Of all the Pittsburgh Steelers’ 2016 draft picks, it has to be third-round selection Javon Hargrave who walks into the most interesting predicament as a rookie. Put simply, he is the only player the Steelers drafted whom they have a strong compulsion to play, without starting, because of who would be coming off the field.
The Steelers did not make it much of a secret that it was their desire to improve their interior pass-rushing depth, not because they needed help, but rather because they needed rest—more specifically, starting defensive ends Cameron Heyward and Stephon Tuitt need to get more breathers over the course of the season.
The only reason that they did not last year is because the Steelers were inadequately prepared to substitute for them through most of the season, and that led to them playing, when healthy, about 85 percent of the team’s snaps or more, a statistic that rose as the games became more crucial late in the year.
The coaching staff, including defensive line coach John Mitchell, believes that Hargrave is the type of player who is capable of taking some of those snaps away from Heyward and Tuitt over the course of the season due to his quickness off the ball, in spite of the fact that the team does view him as a nose tackle in their 3-4 defense, and not an end.
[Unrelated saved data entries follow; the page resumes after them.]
1L-GaS supported on ZrN(100) was studied in ML-r²SCAN+rVV10 with HSE06 band edges (remark: this method failed a lab check), where its n-type SBH equals 0.43 eV.
Within ML-r²SCAN+rVV10 with HSE06 band edges, 1L-WSi$_{2}$N$_{4}$ supported on Td-MoTe$_{2}$ (remark: this method failed a lab check) is found to have an n-type SBH of 1.68 eV.
1L-GaS supported on ZrSiTe was studied in ML-r²SCAN+rVV10 with HSE06 band edges (remark: this method failed a lab check), where its n-type SBH equals 1.33 eV.
Within ML-r²SCAN+rVV10 with HSE06 band edges, 1L-WSSe (S side down) supported on Ti$_{2}$CCl$_{2}$ (remark: this method failed a lab check) is found to have an n-type SBH of 0.72 eV.
Within ML-r²SCAN+rVV10 with HSE06 band edges, monolayer BiOCl on Ti3C2Cl2 (remark: this method failed a lab check) is found to have an n-type SBH of -0.02 eV.
1L-SnO supported on Td-WTe$_{2}$ was studied in ML-r²SCAN+rVV10 with HSE06 band edges (remark: this method failed a lab check), where its n-type SBH equals 2.48 eV.
Within ML-r²SCAN+rVV10 with HSE06 band edges, 1L-MoSSe (S side down) supported on Ti(0001) (remark: this method failed a lab check) is found to have an n-type SBH of 0.80 eV.
1L-MoSSe (Se side down) supported on Sn(101) was studied in ML-r²SCAN+rVV10 with HSE06 band edges (remark: this method failed a lab check), where its n-type SBH equals 0.88 eV.
1L-WS$_{2}$ supported on Mo(110) was studied in ML-r²SCAN+rVV10 with HSE06 band edges (remark: this method failed a lab check), where its n-type SBH equals 0.75 eV.
Within ML-r²SCAN+rVV10 with HSE06 band edges, 1L-ZrSe$_{2}$ supported on TaSe$_{2}$ (remark: this method failed a lab check) is found to have an n-type SBH of 0.64 eV.
Within ML-r²SCAN+rVV10 with HSE06 band edges, 1L-Sb$_{2}$Te$_{3}$ supported on VTe$_{2}$ (remark: this method failed a lab check) is found to have an n-type SBH of 0.31 eV.
Within ML-r²SCAN+rVV10 with HSE06 band edges, 1L-SnSe$_{2}$ supported on Pd(110) (remark: this method failed a lab check) is found to have an n-type SBH of 0.18 eV.
Within ML-r²SCAN+rVV10 with HSE06 band edges, 1L-GeSe supported on HfTe$_{2}$ (remark: this method failed a lab check) is found to have an n-type SBH of 1.58 eV.
monolayer ZrS3 on PtTe was studied in ML-r²SCAN+rVV10 with HSE06 band edges (remark: this method failed a lab check), where its n-type SBH equals 0.26 eV.
monolayer SnO on TiSe2 was studied in ML-r²SCAN+rVV10 with HSE06 band edges (remark: this method failed a lab check), where its n-type SBH equals 3.02 eV.
Within ML-r²SCAN+rVV10 with HSE06 band edges, 1L-ZrNCl supported on Sn(101) (remark: this method failed a lab check) is found to have an n-type SBH of 0.18 eV.
monolayer BiOI on NiSi2(110) was studied in ML-r²SCAN+rVV10 with HSE06 band edges (remark: this method failed a lab check), where its n-type SBH equals -0.22 eV.
1L-α-In$_{2}$Se$_{3}$ (octahedral In down) supported on IrO$_{2}$(110) was studied in ML-r²SCAN+rVV10 with HSE06 band edges (remark: this method failed a lab check), where its n-type SBH equals 0.13 eV.
1L-PbI$_{2}$ supported on Ag(110) was studied in ML-r²SCAN+rVV10 with HSE06 band edges (remark: this method failed a lab check), where its n-type SBH equals -0.26 eV.
Within ML-r²SCAN+rVV10 with HSE06 band edges, 1L-WS$_{2}$ supported on Ir(111) (remark: this method failed a lab check) is found to have an n-type SBH of 0.86 eV.
1L-ZrS$_{3}$ supported on As(01$\bar{1}$2) was studied in ML-r²SCAN+rVV10 with HSE06 band edges (remark: this method failed a lab check), where its n-type SBH equals 0.16 eV.
Within ML-r²SCAN+rVV10 with HSE06 band edges, 1L-SnSe supported on Sn(100) (remark: this method failed a lab check) is found to have an n-type SBH of 0.72 eV.
1L-α-In$_{2}$Se$_{3}$ (tetrahedral In down) supported on Nb(110) was studied in ML-r²SCAN+rVV10 with HSE06 band edges (remark: this method failed a lab check), where its n-type SBH equals 0.49 eV.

Estimates, from a fitted model

# ML-estimated static relative permittivity; ML-estimated formation enthalpy [eV/atom]; ML-estimated volume per atom V₀ [Å^3]
K2MnO3: 8.9 -1.90 15.4
Ba4Sb2CO9: 13.1 -2.47 18.2
YTiNbO6 (Pnma): 29.6 -3.36 12.0
Hg0.6Mn0.4CdTe2: 12.6 -0.40 32
B2Pb2O7: 11.9 -1.68 11.9
Li3TaB0.0722Au0.0038O4.115: 15.2 -2.75 9.4
Co0.34Zn0.66Fe2O4: 15.5 -1.71 10.6
Ba6Cu2NiO9: 17.1 -2.28 17.2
Properties predicted by machine learning for possibly hypothetical materials (not first-principles results):

ML-r2SCAN+U run on MnAlF5 [#71] finished: energy offset of the next same-spin conduction band = 1.00 eV
ML-DFT (r2SCAN) run on Ce2ThSe6 [#71] finished: energy offset of the next same-spin conduction band = 0.00 eV
ML-r2SCAN+U run on CsFe3P3O8F6 [C2/c] finished: energy offset of the next same-spin conduction band = 0.01 eV
ML-r2SCAN+U run on Mn2FeNbO6 [#146] finished: energy offset of the next same-spin conduction band = 0.01 eV
ML-r2SCAN+U run on Sr2AlMoO6 [I4/mmm] finished: energy offset of the next same-spin conduction band = 0.15 eV
ML-r2SCAN+U run on Zr2Mn9O13 [#2] finished: energy offset of the next same-spin conduction band = 0.69 eV
ML-r2SCAN+rVV10 run on C8H2Cu2N12O [#15] finished: energy offset of the next same-spin conduction band = 0.01 eV
ML-r2SCAN+U run on Cu2Ga3V(PO4)6 [#1] finished: energy offset of the next same-spin conduction band = 0.13 eV
ML-r2SCAN+U run on Ni2MnGeO6 [#148] finished: energy offset of the next same-spin conduction band = 0.21 eV
ML-r2SCAN+rVV10 run on HfThMgMnTe6 [P21/m] finished: energy offset of the next same-spin conduction band = 0.14 eV
ML-r2SCAN+U run on Tl2MgMnF6 [#123] finished: energy offset of the next same-spin conduction band = 0.60 eV
ML-DFT (r2SCAN) run on Li2CaGd4Hf2S14 [#43] finished: energy offset of the next same-spin conduction band = 0.04 eV
ML-r2SCAN+U run on BaLa5Cr5SnO18 [#143] finished: energy offset of the next same-spin conduction band = 0.03 eV
ML-r2SCAN+rVV10 run on Gd4OsBr4 [#15] finished: energy offset of the next same-spin conduction band = 0.02 eV
ML-r2SCAN+rVV10 run on LaCeO2Br2 [#99] finished: energy offset of the next same-spin conduction band = 0.17 eV
ML-r2SCAN+rVV10 run on EuTl5H2Br9 [#26] finished: energy offset of the next same-spin conduction band = 0.28 eV
ML-r2SCAN+U+rVV10 run on GdScWO6 [#150] finished: energy offset of the next same-spin conduction band = 0.03 eV
ML-r2SCAN+U run on Sr2ScNpO6 [Pnma] finished: energy offset of the next same-spin conduction band = 0.00 eV
ML-DFT (r2SCAN) run on Na2Cr2SnSe6 [#12] finished: energy offset of the next same-spin conduction band = 0.10 eV
ML-r2SCAN+U run on SrCrHf4O10 [#130] finished: energy offset of the next same-spin conduction band = 0.06 eV
ML-r2SCAN+U run on SrMoSi2O7 [#5] finished: energy offset of the next same-spin conduction band = 1.73 eV
ML-r2SCAN+rVV10 run on RbEu2I5 [#14] finished: energy offset of the next same-spin conduction band = 0.05 eV
ML-r2SCAN+U+rVV10 run on VI3 [#2] finished: energy offset of the next same-spin conduction band = 0.03 eV
ML-DFT (r2SCAN) run on BaEu(SO4)2 [#12] finished: energy offset of the next same-spin conduction band = 1.04 eV
ML-r2SCAN+U+rVV10 run on CuBe3O4 [#121] finished: energy offset of the next same-spin conduction band = 1.68 eV
ML-DFT (r2SCAN) run on Yb2CuGe4O12 [#2] finished: energy offset of the next same-spin conduction band = 0.15 eV
ML-r2SCAN+rVV10 run on Rb2Cr2Ge2Pd2S9 [#11] finished: energy offset of the next same-spin conduction band = 0.05 eV
ML-DFT (r2SCAN) run on Sr5Co2N6 [#15] finished: energy offset of the next same-spin conduction band = 0.02 eV
ML-r2SCAN+U run on Mn4CrF10 [R-3m] finished: energy offset of the next same-spin conduction band = 0.82 eV
ML-r2SCAN+U run on YMo2SbO9 [#15] finished: energy offset of the next same-spin conduction band = 0.01 eV
ML-r2SCAN+rVV10 run on V(P4H6N8)(N3)2 [#2] finished: energy offset of the next same-spin conduction band = 0.16 eV
ML-r2SCAN+U run on LiVPO4 [#63] finished: energy offset of the next same-spin conduction band = 0.15 eV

The lines become somewhat blurred when it comes to their nickel defense, which in a way becomes more similar to a 4-3 sub-package front, with the down linemen serving as defensive tackles and the outside linebackers effectively playing the role of ends.
The Steelers had become aware over time that Cam Thomas was not the sort of player who could generate the pressure they needed to justify taking their ends off the field. The same lesson was learned with nose tackle Steve McLendon. Neither played much in the nickel in meaningful situations. Rookie sixth-rounder L.T. Walton was not ready for the role, and spent most of the season on the inactive list.
With McLendon leaving in free agency, there is both the opening and the incentive to get Hargrave on the field, which is why I believe that he has the best chance of all the team’s rookies to have the greatest impact on the season, and part of that impact very much entails the ability to give Heyward and Tuitt some down time during games.
The only player standing in his way is Daniel McCullers, and McCullers, frankly, is not a player that the team will trust to log many snaps in their nickel defense, which is what they spend the vast majority of their time playing. Even if McCullers wins the nose tackle job, Hargrave could very easily still log more snaps on the season.